Creatures of the Bridgewater Triangle-Part 2

Bridgewatger triangle

By Thomas D’Agostino

Mr. Andrade witnessed a bigfoot in 1978. He spied a huge strange-looking creature walking down a hill about two hundred feet in front of him. He described it as being over six feet tall, brown, and hairy. He could not see its face, as it was walking away from him. Since then he has recorded many accounts of the “Bridgewater Bigfoot.” He would later go on video describing his account and showing a representation of what he saw. It was not the first time he encountered the creature. While collecting firewood during a camping trip, he heard a very loud growl which he would later describe as sounding like “something from hell.”
His camp mates also heard the roar. Whatever it was, it was very close and gave them the impression it did not want them there. In all their years of camping in those woods, they never heard any such sound as that.
Three other campers pitched a tent in the woods near the swamp. Shortly after setting up camp, something threw a very large log at them, causing the party to vacate the premises. The next morning, they went back to fetch their gear and tried to lift the log that was thrown at them. All three had the most difficult time trying to hoist it off the ground. Whatever it was possessed immense strength to be able to catapult the massive piece of wood into the campsite. 
John Baker of West Bridgeport, Massachusetts witnessed the “bigfoot” monster in the early 1980s. While hunting in the swamp, he had the feeling someone, or something, was following him.
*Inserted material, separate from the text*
DFT results

Calculations on chalcopyrite Sb2SnZn(110) surface (4.4 Å thick layer) with LDA yield an E_surf of 0.55 J m⁻². Calculations on the (001) surface of CuAl4 [Immm] (21.1 Å film) with RPBE+D3 (remark: doubtful: it includes the strain energy of another functional's geometry) yield an E_surf of 1.17 J m⁻². With rVV10, we obtain for BrClCuLi(11-20) surface [P3m1, No. 156] (15.5 Å thick layer) (remark: doubtful: it includes the strain energy of another functional's geometry) an E_surf of 0.22 J m⁻². Calculations on the (10-10) surface of 4H-ZnS [P63mc] (6.7 Å film) with PBEsol+D3 (remark: doubtful: it includes the strain energy of another functional's geometry) yield an E_surf of 0.85 J m⁻². Calculations on PbSSeSn(11-20) surface [R3m, No. 160] (4.2 Å thick layer) with revTPSS (remark: doubtful: it includes the strain energy of another functional's geometry) yield an E_surf of 0.18 J m⁻². Calculations on Hf5N6Zr(100) surface [C2/m, No. 12] (6.8 Å thick layer) with rev-vdW-DF2 (remark: doubtful: it includes the strain energy of another functional's geometry) yield an E_surf of 1.91 J m⁻². With r²SCAN, we obtain for HfO4V(001) surface [P21/c, No. 14] (5.1 Å thick layer) (remark: doubtful: it includes the strain energy of another functional's geometry) an E_surf of 1.08 J m⁻². Calculations on Al4Eu(100) surface [I4/mmm, No. 139] (4.3 Å thick layer) with LDA (remark: doubtful: it includes the strain energy of another functional's geometry) yield an E_surf of 1.15 J m⁻². Calculations on t-Te(0001) surface (8.0 Å thick layer) with LAK (remark: doubtful: it includes the strain energy of another functional's geometry) yield an E_surf of 0.58 J m⁻². Calculations on AsIn3Sb2(010) surface [Imm2, No. 44] (13.5 Å thick layer) with PBE yield an E_surf of 0.35 J m⁻². Calculations on Al5As3P2(11-20) surface [R3m, No. 160] (4.0 Å thick layer) with rSCAN (remark: doubtful: it includes the strain energy of another functional's geometry) yield an E_surf of 0.71 J m⁻². Calculations on α-Fe(001) surface (18.5 Å thick layer) with PET-OMat-S (machine-learned potential) yield an E_surf of 2.67 J m⁻². Experiment gives Fe (Im-3m) a mean surface energy of 1.95 J/m² (in ultra high vacuum or helium). Calculations on the (010) surface of SnSiO4 [Cmmm] (16.3 Å film) with rigid-ion Morse (force field) yield an E_surf of 1.97 J m⁻². With PW91, we obtain for CGeNbSi(11-20) surface [P3m1, No. 156] (7.3 Å thick layer) (remark: doubtful: it includes the strain energy of another functional's geometry) an E_surf of 0.96 J m⁻². Calculations on η-AuSn4(001) surface [Ccce, No. 68] (13.1 Å thick layer) with MACE-MPA-0 (machine-learned potential) yield an E_surf of 0.38 J m⁻². With PET-OMat-S (machine-learned potential), we obtain for N2TiZr(11-20) surface [R-3m, No. 166] (9.3 Å thick layer) an E_surf of 2.34 J m⁻². Calculations on La3Pb7(100) surface [Cmmm, No. 65] (9.5 Å thick layer) with LDA yield an E_surf of 0.83 J m⁻². Calculations on cotunnite-type H2Sr(001) surface (10.8 Å thick layer) with optB88-vdW (remark: doubtful: it includes the strain energy of another functional's geometry) yield an E_surf of 0.72 J m⁻². Calculations on the (010) surface of Nb2AsP [Pc] (14.5 Å film) with PBEsol (remark: doubtful: it includes the strain energy of another functional's geometry) yield an E_surf of 2.18 J m⁻². Calculations on C2MoTi(11-20) surface [P-6m2, No. 187] (5.4 Å thick layer) with r²SCAN (remark: doubtful: the cells may differ in a second way, such as a distortion that only some of them made, so their differences needn't come from the stated change) yield an E_surf of 2.38 J m⁻². Calculations on the (100) surface of stishovite (SiO2) [P42/mnm] (6.4 Å film) with LDA yield an E_surf of 1.74 J m⁻². Experiment gives SiO2 (amorphous) a mean surface energy of 0.26 J/m² (296 K, total surface energy, anhydrous, heat of solution). Calculations on the (11-20) surface of GaAlP2 [P3m1] (11.5 Å film) with SCAN (remark: doubtful: it includes the strain energy of another functional's geometry) yield an E_surf of 0.91 J m⁻². With PBE, we obtain for C3HfTa2(001) surface [Immm, No. 71] (19.2 Å thick layer) an E_surf of 3.60 J m⁻². With PBE, we obtain for N2SiZn(11-20) surface [P3m1, No. 156] (4.6 Å thick layer) (remark: doubtful: it includes the strain energy of another functional's geometry) an E_surf of 1.23 J m⁻². Calculations on Co2NiSi6(11-20) surface [P-3m1, No. 164] (5.6 Å thick layer) with r²SCAN yield an E_surf of 1.86 J m⁻². With WC, we obtain for Ca2N(11-20) surface [R-3m, No. 166] (3.6 Å thick layer) (remark: doubtful: it includes the strain energy of another functional's geometry) an E_surf of 0.82 J m⁻². With LDA, we obtain for InN4ScY2(11-20) surface [R-3m, No. 166] (6.7 Å thick layer) an E_surf of 2.22 J m⁻². With CHGNet 0.3.0 (machine-learned potential), we obtain for zinc blende AlN(110) surface (20.1 Å thick layer) an E_surf of 1.64 J m⁻². Calculations on FePd(10-10) surface [P63/mmc, No. 194] (4.6 Å thick layer) with MACE-MPA-0 (machine-learned potential) yield an E_surf of 1.44 J m⁻². With SCAN, we obtain for H6Mg2Os(111) surface [Fm-3m, No. 225] (3.8 Å thick layer) (remark: doubtful: it includes the strain energy of another functional's geometry) an E_surf of 0.52 J m⁻². Calculations on MoNbW(001) surface [Cmcm, No. 63] (6.8 Å thick layer) with PET-OMat-S (machine-learned potential) yield an E_surf of 2.80 J m⁻². Calculations on CoIrSi2(001) surface [P21, No. 4] (9.2 Å thick layer) with MACE-MPA-0 (machine-learned potential) yield an E_surf of 1.71 J m⁻².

He turned and saw a large hairy beast standing in the brush along the side of the water only a few yards from him.  The “thing” was tall, covered with hair, and smelled very badly. It turned and ran off into the woods. He has since searched for the creature, but has never come across it since that fateful day.
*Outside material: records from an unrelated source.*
Calculated properties

We ran r2SCAN on BaAuNaTeSe (space group P2, monoclinic) and found that its static dielectric constant is 11.1.

We ran HSE06 on MoCr₃Nb₂ (space group R3̄m, rhombohedral) (+1% biaxial strain in the (0001) plane) and found that its average volume per atom is 14.5 A^3/atom.

When PdSi (space group P213) is calculated with PET-OMAD-S (machine-learned potential) (remark: without LO-TO splitting), the highest-frequency Γ mode without LO–TO splitting is 293 cm⁻¹.

We ran HSE06 on Zn₃IrTi₄ (space group P4/mmm, tetragonal) and found that its heat of formation is -0.37 eV/atom.

When Cd₃Mg₂S₄Se (space group Imm2, orthorhombic) (+0.75% biaxial strain in the (001) plane) is calculated with r2SCAN (remark: without LO-TO splitting), the highest-frequency Γ mode without LO–TO splitting is 366 cm⁻¹.

When Au₅Mo (space group Cmmm, orthorhombic) is calculated with r2SCAN (remark: not the ground state), the calculated density is 17.00 g/cm³, the average nearest-neighbor distance is 2.845 angstrom, the unit cell dimension a is 4.286 angstrom, the b is 12.15 angstrom, the length of lattice vector c is 4.054 angstrom and the ⟨d⟩ from the Au site to its 12 NNs is 2.924 angstrom.

We ran vdW-DF-cx on cubic pyrochlore calcium pyrotantalate (-4.5% uniaxial strain along [111]) and found that its average volume per atom is 12.6 A^3/atom. As measured, unstrained Ca2Ta2O7 (Fd-3m) has a volume of 12.67 Å³/atom (diffraction).

We ran vdW-DF2 on InSe (indium(II) selenide) (space group C2/m, monoclinic) (remark: doubtful: the k-points may have missed a band edge, or a crossing of bands) and found that its theoretical minimum direct band gap is 0.643 eV. Experiment gives InSe (rhombohedral, R3m) a smallest direct gap of 1.35 eV.

We ran PBEsol on Be₂Na₂PAs (space group P6̄m2, hexagonal) and found that its me* is 0.52 m_0.

When V2NiPt2Pd (space group Pmm2) is calculated with HSE06, the average volume per atom is 13.4 A^3/atom.

We ran rVV10 on Hg₂AsI₂ (space group P1̄, triclinic) and found that its heat of formation is -0.37 eV/atom.

When Pd₂Ca₃ (space group Immm, orthorhombic) is calculated with r2SCAN, the theoretical bandgap energy is 0.00 eV.

We ran r2SCAN on KTe (dipotassium ditelluride) (space group Pbam, orthorhombic) (-2.4% biaxial strain in the (001) plane) and found that its maximum distance from Te to its first-shell neighbors is 2.856 angstrom and its out-of-plane strain normal to (001) is 1.122 %.

We ran r2SCAN+rVV10 on LuAcS₃ (space group Cmcm, orthorhombic) and found that its heat of formation is -2.56 eV/atom.

When ZrCu₂Na₂Se₄ (space group C2/m, monoclinic) is calculated with SevenNet-0 (machine-learned potential), the lowest optical-branch frequency at the BZ center (negative for an imaginary mode) is 42.17 cm⁻¹.

We ran MACE-MPA-0 (machine-learned potential) on Hg₃Mg₂SeTe₄ (space group R3m, rhombohedral) and found that its heat of formation is -0.47 eV/atom.

We ran PBEsol+DMFT on Pt₄PdLa (space group Cmmm, orthorhombic) and found that its largest screened d-shell local moment in the paramagnetic phase is 0.050 Bohr magnetons, its maximum equal-time d-shell moment is 0.789 Bohr magnetons and its mass enhancement factor is 1.020.

We ran LDA on SnLa₃N (space group Imm2, orthorhombic) and found that its theoretical bandgap energy is 0.00 eV.

When Mg3ZnGe2O8 (space group Cm) is calculated with r2SCAN (remark: doubtful), the hole eff. mass (directional harmonic avg.) is 2.177 m_0.

When BaPbF₆ (barium hexafluoroplumbate(IV)) (space group R3̄, rhombohedral) (+4.5% shear strain between [1-100] and [0001]) is calculated with r2SCAN, the lowest optical-branch frequency at the BZ center (negative for an imaginary mode) is 87.25 cm⁻¹, the direction-averaged optical dielectric constant is 2.586 and the direction-averaged n(0) is 1.608.

When Bi₂Se₃ (bismuth triselenide) (space group R3̄c, rhombohedral) is calculated with PBEsol, the average volume per atom is 30.8 A^3/atom. As measured, Bi2Se3 (R-3m) has a volume of 28.38 Å³/atom (diffraction).

When Rh₃NbGe₂ (space group P4/mmm, tetragonal) is calculated with HSE06, the heat of formation is -0.56 eV/atom.

When LaScZn4 (space group P6/mmm) is calculated with r2SCAN, the unit cell dimension a is 4.381 angstrom, the length of lattice vector c is 7.273 angstrom, the calculated density is 6.117 g/cm³ and the average nearest-neighbor distance is 2.730 angstrom.

When SrO₂ (strontium dioxide) (space group Immm, orthorhombic) is calculated with BEEF-vdW, the heat of formation is -2.02 eV/atom. When SrO2 (I4/mmm) is measured, the formation enthalpy is -641.42 kJ/mol (298 K).

When Ga₄InMgS₈ (space group F4̄3m, cubic) is calculated with MVS, the near-Fermi-level density of states (DOS, window half-width ≈ 0.4 eV) is 0.175 states/eV per atom.

When NbAu₃Te₄ (space group P4̄3m, cubic) (-3% biaxial strain in the (110) plane, other dimensions held) is calculated with SCAN, the theoretical bandgap energy is 1.04 eV.

We ran r2SCAN on Au₃Nb (space group P4/mmm, tetragonal) and found that its near-Fermi-level density of states (DOS, window half-width ≈ 0.2 eV) is 0.540 states/eV per atom, its average electron speed at the Fermi level is 6.282 10⁵ m/s, its polarization-averaged intraband plasma energy is 6.271 eV, its intraband plasma energy for polarisation parallel to the basal plane is 6.991 eV, its c-axis Drude plasma frequency is 4.495 eV and its (ρλ)_avg over directions is 9.554 10⁻¹⁶ Ω m².

When TiZrN₂ (space group R3̄m, rhombohedral) is calculated with LDA, the average volume per atom is 10.3 A^3/atom.

We ran PBEsol on Nb2O5 (space group C2/m) (remark: doubtful: a label or description may not fit the structure that was computed) and found that its bulk modulus is 62 GPa.

We ran PBEsol on Al₃RhCu₂ (space group Cmmm, orthorhombic) and found that its theoretical bandgap energy is 0.00 eV.

When LaYAl2 (space group Amm2) is calculated with SevenNet-l3i5 (machine-learned potential), the heat of formation is -0.39 eV/atom.

When TiWRuAl3 (space group Amm2) is calculated with HSE06, the near-Fermi-level density of states (DOS, window half-width ≈ 0.2 eV) is 0.252 states/eV per atom.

One of the oldest and amazing legends in New England pertaining to strange creatures is that of a small being called a Pukwudgie. Pukwudgie, or Puk-Wudjie, which roughly translates into English as “wild man of the woods” or “little wild man of the woods that vanishes.” These human-like little demons are deeply steeped into Wampanoag folklore and are considered the oldest and most dangerous mythical creatures in North America. Author, Educator and Historian Christopher Balzano hit it right on the nose when he stated “Large monsters are intimidating, but cannot fit under the bed, or in the closet, or in the corner of the room just beyond where the illumination hits. Small monsters can hide, sneak into thin cracks and slip out of sight.”
The Pukwudgie is known to do just that and more. The creature is described as being about two to three feet tall, covered in hair from head to toe, resembling the likes of a troll. They have the power to appear and disappear at will, lure people to their deaths, shape shift into various animals, shoot poison arrows and instantly create fire. Anyone who gets on the wrong side of a Pukwudgie is bound to meet with horrible circumstance.
According to Wampanoag legend, the Pukwudgies were very friendly and helpful to humans until the tribe, thinking they were a nuisance, had them rid from the area by the giant, Maushop. Some survived and remained in the area of the Bridgewater Triangle, wreaking havoc on those who crossed their path.
Stories of these evil fairies go as far back as the written word but, for some reason, were not well received until the early twentieth century when Elizabeth Reynard published The Narrow Land: Folk Chronicles of Old Cape Cod. Within this book are several Wampanoag legends, including that of the Pukwudgie. More recent accounts have flooded pages of books, daily, weekly and monthly publications and the internet.
Pukwudgies also use the souls of the dead to lure victims to their demise. One person followed a ball of light into the woods only to spot one of the diminutive demons trying to lure him in further. A few nights later, while in the same area, the same creature stalked the person while he sat in his auto. 
One of the more interesting warnings against the evil demons in recent times was the placement of a sign along Slab Bridge Road near the Freetown State Forest reading, “PUKWUDGIE XING.”
If you decide to look for Pukwudgies, be careful and do not annoy them. Many people in the area who have encountered one of the mystical creatures will tell you some things are often better left alone.